* **Work to be completed**
Only one stretch of the data below is wanted: the lines starting at the one with "0.366 states/eV per atom" and ending at the one with "0.334 states/eV per atom", both included, given again exactly.

* **Data extract**

::::

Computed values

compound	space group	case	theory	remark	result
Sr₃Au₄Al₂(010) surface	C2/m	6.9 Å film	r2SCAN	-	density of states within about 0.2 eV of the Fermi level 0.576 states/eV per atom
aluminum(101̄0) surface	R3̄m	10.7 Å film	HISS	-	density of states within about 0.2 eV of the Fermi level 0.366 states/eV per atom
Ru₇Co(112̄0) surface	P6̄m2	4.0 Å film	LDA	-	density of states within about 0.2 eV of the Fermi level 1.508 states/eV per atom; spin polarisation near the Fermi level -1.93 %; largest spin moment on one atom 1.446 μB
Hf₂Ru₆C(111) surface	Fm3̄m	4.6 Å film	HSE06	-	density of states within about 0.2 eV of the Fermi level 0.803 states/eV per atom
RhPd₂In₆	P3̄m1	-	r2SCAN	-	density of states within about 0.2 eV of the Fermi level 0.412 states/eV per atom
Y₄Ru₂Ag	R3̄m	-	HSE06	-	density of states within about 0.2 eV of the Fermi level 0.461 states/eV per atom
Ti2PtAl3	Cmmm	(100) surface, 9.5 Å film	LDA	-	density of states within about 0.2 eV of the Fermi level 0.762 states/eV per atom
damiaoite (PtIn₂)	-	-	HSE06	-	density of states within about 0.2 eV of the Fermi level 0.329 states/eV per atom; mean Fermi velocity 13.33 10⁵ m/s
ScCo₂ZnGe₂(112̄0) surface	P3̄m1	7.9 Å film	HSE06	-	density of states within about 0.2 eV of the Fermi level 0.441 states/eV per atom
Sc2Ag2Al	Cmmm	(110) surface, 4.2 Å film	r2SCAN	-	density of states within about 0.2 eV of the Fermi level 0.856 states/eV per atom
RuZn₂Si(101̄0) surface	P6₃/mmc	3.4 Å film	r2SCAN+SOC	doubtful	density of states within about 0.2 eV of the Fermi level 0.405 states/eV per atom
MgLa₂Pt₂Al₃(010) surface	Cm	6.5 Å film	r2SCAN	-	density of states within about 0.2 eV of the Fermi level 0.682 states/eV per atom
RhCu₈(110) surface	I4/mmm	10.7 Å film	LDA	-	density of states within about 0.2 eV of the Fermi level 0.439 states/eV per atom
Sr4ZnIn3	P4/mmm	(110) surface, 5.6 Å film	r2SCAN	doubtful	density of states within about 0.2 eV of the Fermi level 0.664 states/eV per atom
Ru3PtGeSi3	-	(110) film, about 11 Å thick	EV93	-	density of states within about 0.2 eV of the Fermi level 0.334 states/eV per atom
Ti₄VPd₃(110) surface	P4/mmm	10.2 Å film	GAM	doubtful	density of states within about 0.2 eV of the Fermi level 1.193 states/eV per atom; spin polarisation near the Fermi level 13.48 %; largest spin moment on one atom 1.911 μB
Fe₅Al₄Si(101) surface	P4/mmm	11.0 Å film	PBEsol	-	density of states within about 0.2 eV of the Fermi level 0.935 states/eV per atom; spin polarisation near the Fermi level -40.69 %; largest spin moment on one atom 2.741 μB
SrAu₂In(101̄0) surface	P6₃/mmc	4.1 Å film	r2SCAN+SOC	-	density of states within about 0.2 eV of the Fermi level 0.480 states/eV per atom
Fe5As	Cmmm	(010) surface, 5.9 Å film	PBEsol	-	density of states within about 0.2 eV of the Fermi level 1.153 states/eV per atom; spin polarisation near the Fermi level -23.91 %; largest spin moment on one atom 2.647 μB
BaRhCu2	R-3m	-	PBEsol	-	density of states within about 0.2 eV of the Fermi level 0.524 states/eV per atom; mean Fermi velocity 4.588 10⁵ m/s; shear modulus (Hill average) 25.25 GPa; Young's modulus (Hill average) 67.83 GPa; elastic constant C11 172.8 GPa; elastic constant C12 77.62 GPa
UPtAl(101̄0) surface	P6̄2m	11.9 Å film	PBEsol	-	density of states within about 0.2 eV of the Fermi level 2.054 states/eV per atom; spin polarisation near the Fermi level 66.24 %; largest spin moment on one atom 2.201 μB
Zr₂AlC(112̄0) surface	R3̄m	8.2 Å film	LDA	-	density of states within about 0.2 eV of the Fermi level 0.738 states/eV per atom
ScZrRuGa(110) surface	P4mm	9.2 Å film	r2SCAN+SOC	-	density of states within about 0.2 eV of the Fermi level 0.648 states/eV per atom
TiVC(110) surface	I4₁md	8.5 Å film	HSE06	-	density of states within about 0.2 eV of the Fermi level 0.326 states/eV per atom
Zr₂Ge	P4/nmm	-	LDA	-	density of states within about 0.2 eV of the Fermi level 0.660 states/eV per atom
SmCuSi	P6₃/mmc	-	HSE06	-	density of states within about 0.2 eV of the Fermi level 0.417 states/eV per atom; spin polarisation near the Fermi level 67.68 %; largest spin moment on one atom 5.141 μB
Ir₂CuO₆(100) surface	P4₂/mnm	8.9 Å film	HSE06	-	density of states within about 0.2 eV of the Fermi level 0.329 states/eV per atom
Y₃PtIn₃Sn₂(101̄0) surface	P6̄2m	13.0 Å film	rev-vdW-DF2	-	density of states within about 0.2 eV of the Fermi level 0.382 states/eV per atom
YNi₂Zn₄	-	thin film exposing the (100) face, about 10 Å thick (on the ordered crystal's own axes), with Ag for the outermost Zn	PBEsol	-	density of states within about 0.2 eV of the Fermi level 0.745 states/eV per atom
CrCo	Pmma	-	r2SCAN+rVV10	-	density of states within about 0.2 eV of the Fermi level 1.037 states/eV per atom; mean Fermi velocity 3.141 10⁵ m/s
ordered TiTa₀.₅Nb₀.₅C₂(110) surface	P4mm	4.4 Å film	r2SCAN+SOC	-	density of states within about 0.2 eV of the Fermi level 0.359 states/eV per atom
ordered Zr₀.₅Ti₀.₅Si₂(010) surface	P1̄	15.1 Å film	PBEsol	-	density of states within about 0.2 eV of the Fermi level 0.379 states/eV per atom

::::

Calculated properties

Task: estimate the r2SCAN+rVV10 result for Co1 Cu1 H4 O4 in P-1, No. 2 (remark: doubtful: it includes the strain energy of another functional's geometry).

::::

* **Output for this exercise**
aluminum(101̄0) surface	R3̄m	10.7 Å film	HISS	-	density of states within about 0.2 eV of the Fermi level 0.366 states/eV per atom
Ru₇Co(112̄0) surface	P6̄m2	4.0 Å film	LDA	-	density of states within about 0.2 eV of the Fermi level 1.508 states/eV per atom; spin polarisation near the Fermi level -1.93 %; largest spin moment on one atom 1.446 μB
Hf₂Ru₆C(111) surface	Fm3̄m	4.6 Å film	HSE06	-	density of states within about 0.2 eV of the Fermi level 0.803 states/eV per atom
RhPd₂In₆	P3̄m1	-	r2SCAN	-	density of states within about 0.2 eV of the Fermi level 0.412 states/eV per atom
Y₄Ru₂Ag	R3̄m	-	HSE06	-	density of states within about 0.2 eV of the Fermi level 0.461 states/eV per atom
Ti2PtAl3	Cmmm	(100) surface, 9.5 Å film	LDA	-	density of states within about 0.2 eV of the Fermi level 0.762 states/eV per atom
damiaoite (PtIn₂)	-	-	HSE06	-	density of states within about 0.2 eV of the Fermi level 0.329 states/eV per atom; mean Fermi velocity 13.33 10⁵ m/s
ScCo₂ZnGe₂(112̄0) surface	P3̄m1	7.9 Å film	HSE06	-	density of states within about 0.2 eV of the Fermi level 0.441 states/eV per atom
Sc2Ag2Al	Cmmm	(110) surface, 4.2 Å film	r2SCAN	-	density of states within about 0.2 eV of the Fermi level 0.856 states/eV per atom
RuZn₂Si(101̄0) surface	P6₃/mmc	3.4 Å film	r2SCAN+SOC	doubtful	density of states within about 0.2 eV of the Fermi level 0.405 states/eV per atom
MgLa₂Pt₂Al₃(010) surface	Cm	6.5 Å film	r2SCAN	-	density of states within about 0.2 eV of the Fermi level 0.682 states/eV per atom
RhCu₈(110) surface	I4/mmm	10.7 Å film	LDA	-	density of states within about 0.2 eV of the Fermi level 0.439 states/eV per atom
Sr4ZnIn3	P4/mmm	(110) surface, 5.6 Å film	r2SCAN	doubtful	density of states within about 0.2 eV of the Fermi level 0.664 states/eV per atom
Ru3PtGeSi3	-	(110) film, about 11 Å thick	EV93	-	density of states within about 0.2 eV of the Fermi level 0.334 states/eV per atom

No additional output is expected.